The Presbyterian Church (USA) has been holding its General Assembly this past week in Pittsburgh, and one of the overtures on the floor was a motion to redefine the definition of marriage as between “a man and a woman” to “two people.” If passed, it would have required the denomination’s 173 presbyteries to vote to ratify the change or not. Just a year ago, the church ratified changes in ordination standards to allow LGBTQ folks to be ordained, which in itself was a huge step forward.

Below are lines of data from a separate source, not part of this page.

Calculated properties

OsNbSb [P6̄2m] was studied in r2SCAN meta-GGA, where its heat of formation equals 0.13 eV atom⁻¹. Zn₇Mg₃Te₂O₁₆ [C222₁] was studied in r2SCAN meta-GGA, where its computed energy gap equals 2.07 eV. BeSrGe [P6₃/mmc] was studied in r2SCAN meta-GGA, where its density equals 4.25 g cm⁻³, its energy above the convex hull of competing phases equals 30 meV/atom, its E_coh equals 3.61 eV atom⁻¹ and its DOS at E_F equals 0.20 per eV per atom. Pt₅SrGe₂ [Immm] was studied in r2SCAN meta-GGA, where its heat of formation equals -0.67 eV atom⁻¹. Within r2SCAN+rVV10, gallium antimonate [Pnc2] is found to have a magnetic moment per atom of 0.00 μB/atom. a Cr₂Si₉C₉P₄(112̄0) slab [R3m] (no spin) was studied in r2SCAN meta-GGA, where its surface energy γ equals 2.72 J m⁻². Within r2SCAN meta-GGA, a D022 Ga₃Hf(0 0 1) slab is found to have a surface energy γ of 1.60 J m⁻². Co₂KGe₂ [I4/mmm] was studied in r2SCAN meta-GGA, where its maximum on-site magnetic moment equals 0.73 μ_B, its spontaneous magnetization equals 0.00 T, its spin polarization ratio at the Fermi energy (absolute value) equals 0.00 % and its lowest energy among non-FM spin configurations, referenced to FM equals -5 meV per magnetic atom. Tl2InAlP4 [I-4] was studied in r2SCAN+rVV10, where its heat of formation equals -0.18 eV atom⁻¹. Within HSE06 hybrid DFT, Sr₄As₂S [I4̄2d] is found to have a computed E_g (direct) of 2.13 eV and a computed energy gap including spin-orbit interaction of 2.05 eV. Within r2SCAN+rVV10, BeRh₃Mg [Pm3̄m] is found to have a heat of formation of -0.06 eV atom⁻¹. niobium dioxide bromide [Pnma] was studied in r2SCAN+D4, where its magnetic moment per atom equals 0.00 μB/atom.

Computed values

compound, symmetry, system, experimental value, theory, remark, volume [Å^3/atom]
white P, P-1, at 1.5 GPa, "P (P-1) at ambient pressure: volume = 26.47 Å³/atom (158 K, diffraction)", r2SCAN+D3(BJ), -, 23.2
Co5NiPt3, P31m, -, -, PBEsol, -, 12.3
Pb2S3SeSn2, Cm, -, -, HSE06, -, 26.7
Mg6PdRh2, P-3m1, -, -, r²SCAN, -, 16.7
indium(III) phosphide, P42/mnm, -, InP (F-43m): volume = 25.41 Å³/atom (diffraction), r²SCAN, -, 27.1
Pd5Sn, C2/m, -, -, MS1, -, 15.3
AlI6In2Rb, R3, -, -, HSE06, -, 45.7
chromium disilicide, Fddd, "biaxial ε∥ = +2%, (001) plane", unstrained CrSi2 (P6422): volume = 12.02 Å³/atom (diffraction), GAM, -, 11.3
Cu3Li, R-3m, -, -, LDA, -, 10.9
LaSiZr, P4/nmm, -, -, PET-OMAD-S (machine-learned potential), -, 24.1
HgPb4Se3Te2, R3m, -, -, HSE06, -, 30.3
Pd2SbSc, I4/mmm, -, -, mBEEF, doubtful: it relaxed to a cell whose proportions differ from the given one's by over 8%, 17.5
Ag2InSn3, Fmm2, -, -, HSE06, -, 23.5
AgSSb, C2/m, P = 3 GPa, -, r²SCAN, -, 22.6
antiperovskite La3InO, Pm-3m, -, -, MACE-MPA-0 (machine-learned potential), -, 26.0
Ag3FO4Te, P-43m, -, -, optB86b-vdW, -, 15.7
BaSb2Al2O7, R32, -2.4% uniaxial strain along [11-20], -, PET-OMat-S (machine-learned potential), -, 17.7
NaSe, P-1, -, -, LDA, -, 25.9
Mg3SeTe2, I-4m2, -, -, PET-MAD-S 1.6+D3(BJ) (machine-learned potential), -, 30.5
Au2Se3Si, Imm2, -, -, PBEsol, -, 23.7
CrFe3Zr2, R-3m, -, -, r2SCAN+rVV10, not the ground state; doubtful, 14.8
As4CdWZn2, I-42m, -, -, PBEsol, -, 23.5
AgCuMgSe4Si, I-4, -, -, HSE06, -, 23.7
BaCa2Y, P4/mmm, -, -, HSE06, -, 45.1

Formula & Symmetry & Case & Method & Remark & Change in net spin moment caused by a single vacancy [μ_B] \\
\hline
Al4 Au4 La3 & Immm & neutral Al vacancy defect (VAl) & r2SCAN & - & 0.00 \\
Ag1 Ge1 In1 Se4 & I-4 & neutral Se vacancy defect (VSe) & HSE06 & - & 0.00 \\
N4 Sn1 Sr4 & P-1 & neutral N vacancy defect (VN) & r2SCAN & unsure & 0.00 \\
Al1 B2 Bi1 O6 & C2 & neutral O vacancy defect (VO) & r2SCAN & - & 0.00 \\
Hf4 N6 Sr1 & C2/m & neutral N vacancy defect (VN) & r2SCAN & - & 0.00 \\
PbBi2S4 & Pnma & neutral S vacancy & r²SCAN+rVV10 & - & 0.00 \\
Cu3 Pd2 & P4/mmm & neutral Pd vacancy defect (VPd) & r2SCAN & - & 0.00 \\
Rh1 Si1 Ti1 & Pnma & neutral Ti vacancy defect (VTi) & r2SCAN & - & 0.00 \\
Ca2 N2 Pt1 & Immm & neutral N vacancy defect (VN) & r2SCAN & - & 0.72 \\
O3-NaCrO2 & R-3m & neutral Cr vacancy & r²SCAN+U & - & 0.00 \\
Sm2GaTe & Cmcm & neutral Ga vacancy & r2SCAN & 4f moments left out & -1.27 \\
Zn2SiO4 & R-3 & neutral O vacancy & r2SCAN & - & 0.00 \\
Mo2GaC MAX phase & P63/mmc & neutral Ga vacancy & r2SCAN & - & 0.00 \\
Br1 Mo1 S1 & F-43m & neutral Mo vacancy defect (VMo) & r²SCAN+rVV10 & - & 0.00 \\
Lu2CdS4 & Fd-3m & neutral Cd vacancy & r2SCAN & - & 0.00 \\
MnTaO4 & P-1 & neutral O vacancy & r²SCANh & - & 2 \\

Computed values

FeCoMnNi [Pmmm], using the FeCoPdNi cell parameters by PBE => density of states within about 0.2 eV of the Fermi level 1.695 states/eV per atom, spin polarisation near the Fermi level -1.91 %, largest spin moment on one atom 2.566 μB
beta-InGaO3, [010] axis strained uniaxially by -1% by PBE+D4 => calculated smallest direct gap 1.536 eV [expt.: unstrained InGaO3 (β-Ga2O3 type, C2/m): band gap = 3.3 eV (approximate)]
SeMoO6 [P4/mmm], at 2.5 GPa by MACE-MPA-0 (machine-learned potential) => volume 13.2 Å³/atom
MnFe3Pd2Pt2 [P4mm] by PET-OMat-S (machine-learned potential) => volume 14.2 Å³/atom
W3Re [Immm] by PBEsol (remark: without LO-TO splitting) => highest zone-center phonon 220 cm-1
ordered In0.75Ga0.25As [R3m] by PBEsol => volume 26.9 Å³/atom
TaAs2 [I4/mmm] by PBE => density of states within about 0.2 eV of the Fermi level 0.461 states/eV per atom, mean Fermi velocity 8.829 10⁵ m/s
TaCu5 [R-3c] by r²SCAN => density of states within about 0.4 eV of the Fermi level 0.469 states/eV per atom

Q: What does r2SCAN meta-GGA give for SrIrZnSn2 [P4/nmm, #129]?
A: The ΔE_f is -0.5 eV per atom.

Q: What does r2SCAN+rVV10 give for C3H8CaNO7P [P21, #4]?
A: The ΔE_f is -1.3 eV per atom.

Task: estimate the r2SCAN+rVV10 result for TlAcS2 [R-3m, #166].
Answer: ΔE_f -1.7 eV per atom

Task: estimate the r2SCAN meta-GGA result for Y4Fe4Ga [C2/m, #12].
Answer: ΔE_f 0.0 eV per atom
## BeTe (F-43m)
DFT-PBE results
calculated direct band gap: 3.635 eV
experimental value: smallest direct gap 4.2 eV

## w-BN (P63mc), at 9 GPa
PBE0 results
calculated direct band gap: 10.82 eV
experimental value: BN (hexagonal (h-BN), P63/mmc): smallest direct gap 6.4 eV (film, 300 K, photocurrent spectroscopy)

## orthorhombic SiS2 (Ibam), +2.4% biaxial strain in the (100) plane
r2SCAN+rVV10 results
calculated direct band gap: 3.441 eV

## Sr2PI (R-3m)
BLYP+D3(BJ) results
calculated direct band gap: 1.827 eV

## KTlO2 (R-3m)
PBE0@PBE results
calculated direct band gap: 2.899 eV

## Al2BAs3 (P3m1), [1-100]–[0001] shear strain: +2.4%
HSE06@PBE results
calculated direct band gap: 1.128 eV

## zinc-blende AlP (F-43m), +2% biaxial strain in the (001) plane
GW (G0W0@PBE) results
calculated direct band gap: 3.835 eV
experimental value: unstrained AlP (cubic, F-43m): smallest direct gap 3.6 eV (4.2 K, at Γ point)

## ceria (CeO2), at 2.5 GPa
PBE0 results
calculated direct band gap: 4.563 eV
experimental value: CeO2 (fluorite, Fm-3m) at ambient pressure: smallest direct gap 3.37 eV (powder, diffuse reflectance)

## rock-salt KF
rSCAN results
calculated direct band gap: 6.938 eV
experimental value: band gap 10.8 eV

## B3 BeSe
GW (G0W0@PBEsol) results
calculated direct band gap: 5.766 eV
experimental value: smallest direct gap 5.5 eV (zincblende, direct gap at zone centre)

## GaYN2 (P-4m2), -3% biaxial strain parallel to (001)
GW (G0W0@PBEsol) results
calculated direct band gap: 2.707 eV

## Mg3As2 (P-3m1), using the Mg3Sb2 cell parameters
DFT-PBE results
remark: doubtful: the gap is so narrow that the bands may be crossed or inverted
calculated direct band gap: 0.027 eV
experimental value: unstrained Mg3As2 (cubic, Ia-3): band gap 2.6 eV

## Cd2SSe (P3m1)
DFT-PBEsol results
calculated direct band gap: 0.660 eV

## ZnO (F-43m), +1.2% biaxial strain in the (001) plane
GW (G0W0@LDA) results
calculated direct band gap: 2.089 eV
experimental value: unstrained ZnO (zinc blende, F-43m): band gap 3.27 eV

## rock-salt BaS, +1.5% equibiaxial strain in (111), other strain components zero
PBE0 results
calculated direct band gap: 4.126 eV
experimental value: unstrained BaS (NaCl type, Fm-3m): smallest direct gap 3.94 eV (single crystal, 2 K, direct gap at X point)

## t-ZrO2, uniaxial [110] strain of +1%
mBJ results
calculated direct band gap: 5.030 eV
experimental value: ZrO2 (tetragonal, P42/nmc): smallest direct gap 5.87 eV (film, nanostructure, 5 nm layers in Al2O3 nanolaminate, Al2O3 absorption subtracted, optical transmission and reflection)

## AlBNP (P3m1)
hybrid DFT (HSE06) results
calculated direct band gap: 2.218 eV

## zinc-blende MgSe (F-43m)
GW (G0W0@PBE) results
calculated direct band gap: 4.139 eV
experimental value: band gap 4.05 eV (zinc blende, 300 K)

## MgHgS2 (P-4m2)
GW (G0W0@PBE) results
calculated direct band gap: 1.960 eV

## Ga3P2Sb (I-4m2), on the lattice of Ga3P2As
HSE06@PBE results
calculated direct band gap: 1.279 eV
experimental value: Ga3P2Sb (alloy, F-43m): band gap 1.65 eV (film)

## BiLiSe2 (R-3m)
DFT (LDA) results
calculated direct band gap: 0.799 eV

## α-alane (AlH3), at 20 GPa
GW (G0W0@PBE) results
calculated direct band gap: 5.376 eV
experimental value: AlH3 (R-3c) at ambient pressure: optical gap 3.72 eV (powder, UV-vis diffuse reflectance absorption edge)

## zinc-blende ZnS, uniaxial [111] strain of -1%
HSE06@PBE results
calculated direct band gap: 3.374 eV
experimental value: unstrained ZnS (zincblende, F-43m): band gap 3.66 eV (300 K, direct)

## wurtzite BP, -1.2% biaxial strain parallel to (11-20)
GFN1-xTB (tight binding) results
calculated direct band gap: 2.502 eV
experimental value: BP (F-43m): smallest direct gap 4.25 eV (film, photo- and electroreflectance)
cubic VCu$_3$ [Fm$\bar{3}$m] was studied in DFT-LDA, where its density of states within about 0.2 eV of the Fermi level equals 0.553 states/eV per atom and its mean Fermi velocity equals 2.763 10⁵ m/s.
Within revTPSS, trigonal SrAl$_2$H$_2$ [P$\bar{3}$m1] (on the lattice of SrGa2H2) is found to have a density of states within about 0.2 eV of the Fermi level of 0.073 states/eV per atom.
When Tc₂MgBa₃O₉ (P3̄m1, #164) is calculated with r2SCAN, the magnitude of C_Q(Tc) is 14.5 MHz and the Tc NQR frequency ν_NQR (highest line) is 2.41 MHz.
When Ga₈Co₂Eu (Pbam, #55) is calculated with r2SCAN, the n(Ga 4s) per atom summed over filled states is 1.0, the centroid of the occupied Ga 4s PDOS (E_F = 0) is -6.70 eV, the n(Ga 4p) per atom summed over filled states is 2.0 and the centroid of the occupied Ga 4p PDOS (E_F = 0) is -4.11 eV.
When IrPdSbO₆ (P3̄1c, #163) is calculated with HSE06, the calculated single-spin-channel band gap is 2.43 eV.
When MnPd14Zn (Amm2) is calculated with r2SCAN, the nearest-neighbour bond length d(Mn–Pd) is 2.69 Å, the nearest-neighbour bond length d(Pd–Zn) is 2.69 Å and the nearest-neighbour Pd–Pd distance is 2.73 Å.
When CoFeMgP₂ (I4̄m2, #119) is calculated with r2SCAN, the n(Fe 3d) per atom summed over filled states is 7.2, the centroid of the occupied Fe 3d PDOS (E_F = 0) is -2.24 eV, the n(Co 3d) per atom summed over filled states is 8.1, the centroid of the occupied Co 3d PDOS (E_F = 0) is -2.55 eV, the n(P 3p) per atom summed over filled states is 3.8 and the centroid of the occupied P 3p PDOS (E_F = 0) is -5.63 eV.
We ran r2SCAN+rVV10 on MgYTlBr₆ (P3̄1c, #163) and found that its magnitude of C_Q(Mg) is 0.588 MHz, its Mg NQR frequency ν_NQR (highest line) is 0.177 MHz, its principal EFG component V_zz at the Br site is -10.7 ×10²¹ V/m², its Br-site field-gradient asymmetry parameter is 0.11, its magnitude of C_Q(Br) is 79.7 MHz and its Br NQR frequency ν_NQR (highest line) is 39.9 MHz.
We ran HSE06 on Ba6IrSe2Br3 (C2/m) and found that its size of the largest magnetic moment inside any iridium atomic sphere is 0.14 μ_B.
When Na2CS3 (C2/c) is calculated with HSE06, the calculated direct band gap is 2.64 eV and the calculated E_g^SOC is 2.21 eV.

I sat and watched the live stream of yesterday’s proceedings, hoping to see history in the making, but in the end the motion failed, by a vote of 308 to 338, 30 votes are what separated sending the issue to the full church. A two percent margin. So close, but so far. In the hour after the vote, I followed, and engaged in the twitterverse discussion of the issue. Of those using the #ga220 hash-tag, the vast majority were profoundly disappointed. There were numerous references to the fact that the young adult advisory delegates (YAAD) cast their non-binding advisory votes overwhelmingly in support of the measure. 75% of YAAD supported it. And there was fear that these young adults would leave the church because the motion failed.
I looked at it differently. A mere 30 votes out of some 600 cast separated defeat from victory. The church itself is very much divided on the issue, as the vote pointed out. And as a result, it strikes me that it may be OK that it did not pass just yet. Each year more and more support is growing for marriage equality. With younger Americans almost entirely united behind the issue. While it is profoundly disappointing that all of God’s children are not treated equally by the church, I am confident this is just a matter of time.
And as a relatively new Presbyterian, who spent a lifetime in the Catholic church, I am just completely amazed by the ability of the church itself to engage, deliberate, and debate issues in public. Sure its messy, its frustrating, but it is church democracy. And that is a powerful thing.
In the end, 30 votes separates the past from the future. Presbyterians adhere to the mantra of “Reformed and always reforming.” Reform sometimes takes time. But we’ll get there.